Going through the data below, please show each line containing the string "structures".

======== Working data ========

Relaxed crystal structures

Ca3ErPd4 (P4/mmm), relaxed in r2SCAN:
{"group": "P4/mmm", "cell": {"a": 3.481, "c": 14.108}, "sites": [["Ca", "1a", 0, 0, 0], ["Ca", "2g", 0, 0, 0.2498], ["Er", "1b", 0, 0, 0.5], ["Pd", "2h", 0.5, 0.5, 0.1256], ["Pd", "2h", 0.5, 0.5, 0.389]]}

Ca3ErPd4 (Im-3m), relaxed in r2SCAN:
{"group": "Im-3m", "cell": {"a": 6.959}, "sites": [["Er", "2a", 0, 0, 0], ["Ca", "6b", 0, 0.5, 0.5], ["Pd", "8c", 0.25, 0.25, 0.25]]}

TaPd9Sn2 (P4/mmm), relaxed in r2SCAN:
{"group": "P4/mmm", "cell": {"a": 3.972, "c": 11.98}, "sites": [["Ta", "1a", 0, 0, 0], ["Pd", "1c", 0.5, 0.5, 0], ["Pd", "2e", 0, 0.5, 0.5], ["Pd", "2h", 0.5, 0.5, 0.3287], ["Pd", "4i", 0, 0.5, 0.1578], ["Sn", "2g", 0, 0, 0.3353]]}

Pd2Ag (Immm), relaxed in r2SCAN:
{"group": "Immm", "cell": {"a": 2.776, "b": 4.028, "c": 8.397}, "sites": [["Ag", "2a", 0, 0, 0], ["Pd", "4i", 0, 0, 0.3323]]}

Relaxed structures: IrSb

A uniaxial stress strained IrSb along [1-100]. Positive strain is tensile. The atoms and the rest of the lattice relaxed, so that the only stress is the imposed one.

IrSb (P63/mmc), relaxed in PBEsol (our DFT code):
{"group": "P6_3/mmc", "cell": {"a": 4.017, "c": 5.525}, "sites": [["Ir", "2a", 0, 0, 0], ["Sb", "2c", "1/3", "2/3", 0.25]]}

IrSb (P63/mmc), relaxed in vdW-DF3-opt2 (Quantum ESPRESSO):
{"group": "P6_3/mmc", "cell": {"a": 4.042, "c": 5.58}, "sites": [["Ir", "2a", 0, 0, 0], ["Sb", "2c", "1/3", "2/3", 0.25]]}

IrSb (P63/mmc), relaxed in LDA (SIESTA):
{"group": "P6_3/mmc", "cell": {"a": 4.018, "c": 5.512}, "sites": [["Ir", "2a", 0, 0, 0], ["Sb", "2c", "1/3", "2/3", 0.25]]}

IrSb (P63/mmc), +1.2% uniaxial strain along [1-100], relaxed in PBEsol (our DFT code):
{"group": "Cmcm", "cell": {"a": 3.987, "b": 7.041, "c": 5.517}, "sites": [["Ir", "4a", 0, 0, 0], ["Sb", "4c", 0, 0.3306, 0.25]]}

IrSb (P63/mmc), +1.2% uniaxial strain along [1-100], relaxed in r2SCAN (VASP):
{"group": "Cmcm", "cell": {"a": 4.001, "b": 7.063, "c": 5.556}, "sites": [["Ir", "4a", 0, 0, 0], ["Sb", "4c", 0, 0.3307, 0.25]]}

IrSb (P63/mmc), +2.4% uniaxial strain along [1-100], relaxed in PBEsol (our DFT code):
{"group": "Cmcm", "cell": {"a": 3.956, "b": 7.124, "c": 5.51}, "sites": [["Ir", "4a", 0, 0, 0], ["Sb", "4c", 0, 0.328, 0.25]]}

IrSb (P63/mmc), +2.4% uniaxial strain along [1-100], relaxed in r2SCAN (VASP):
{"group": "Cmcm", "cell": {"a": 3.971, "b": 7.147, "c": 5.548}, "sites": [["Ir", "4a", 0, 0, 0], ["Sb", "4c", 0, 0.3282, 0.25]]}

IrSb (P63/mmc), +2.4% uniaxial strain along [1-100], relaxed in HSE06 (our DFT code):
{"group": "Cmcm", "cell": {"a": 3.954, "b": 7.099, "c": 5.522}, "sites": [["Ir", "4a", 0, 0, 0], ["Sb", "4c", 0, 0.329, 0.25]]}

IrSb (P63/mmc), +3.6% uniaxial strain along [1-100], relaxed in PBEsol (our DFT code):
{"group": "Cmcm", "cell": {"a": 3.927, "b": 7.208, "c": 5.502}, "sites": [["Ir", "4a", 0, 0, 0], ["Sb", "4c", 0, 0.3258, 0.25]]}

IrSb (P63/mmc), +3.6% uniaxial strain along [1-100], relaxed in vdW-DF3-opt2 (Quantum ESPRESSO):
{"group": "Cmcm", "cell": {"a": 3.955, "b": 7.253, "c": 5.553}, "sites": [["Ir", "4a", 0, 0, 0], ["Sb", "4c", 0, 0.3262, 0.25]]}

========

== Final answer ==
Relaxed crystal structures
Relaxed structures: IrSb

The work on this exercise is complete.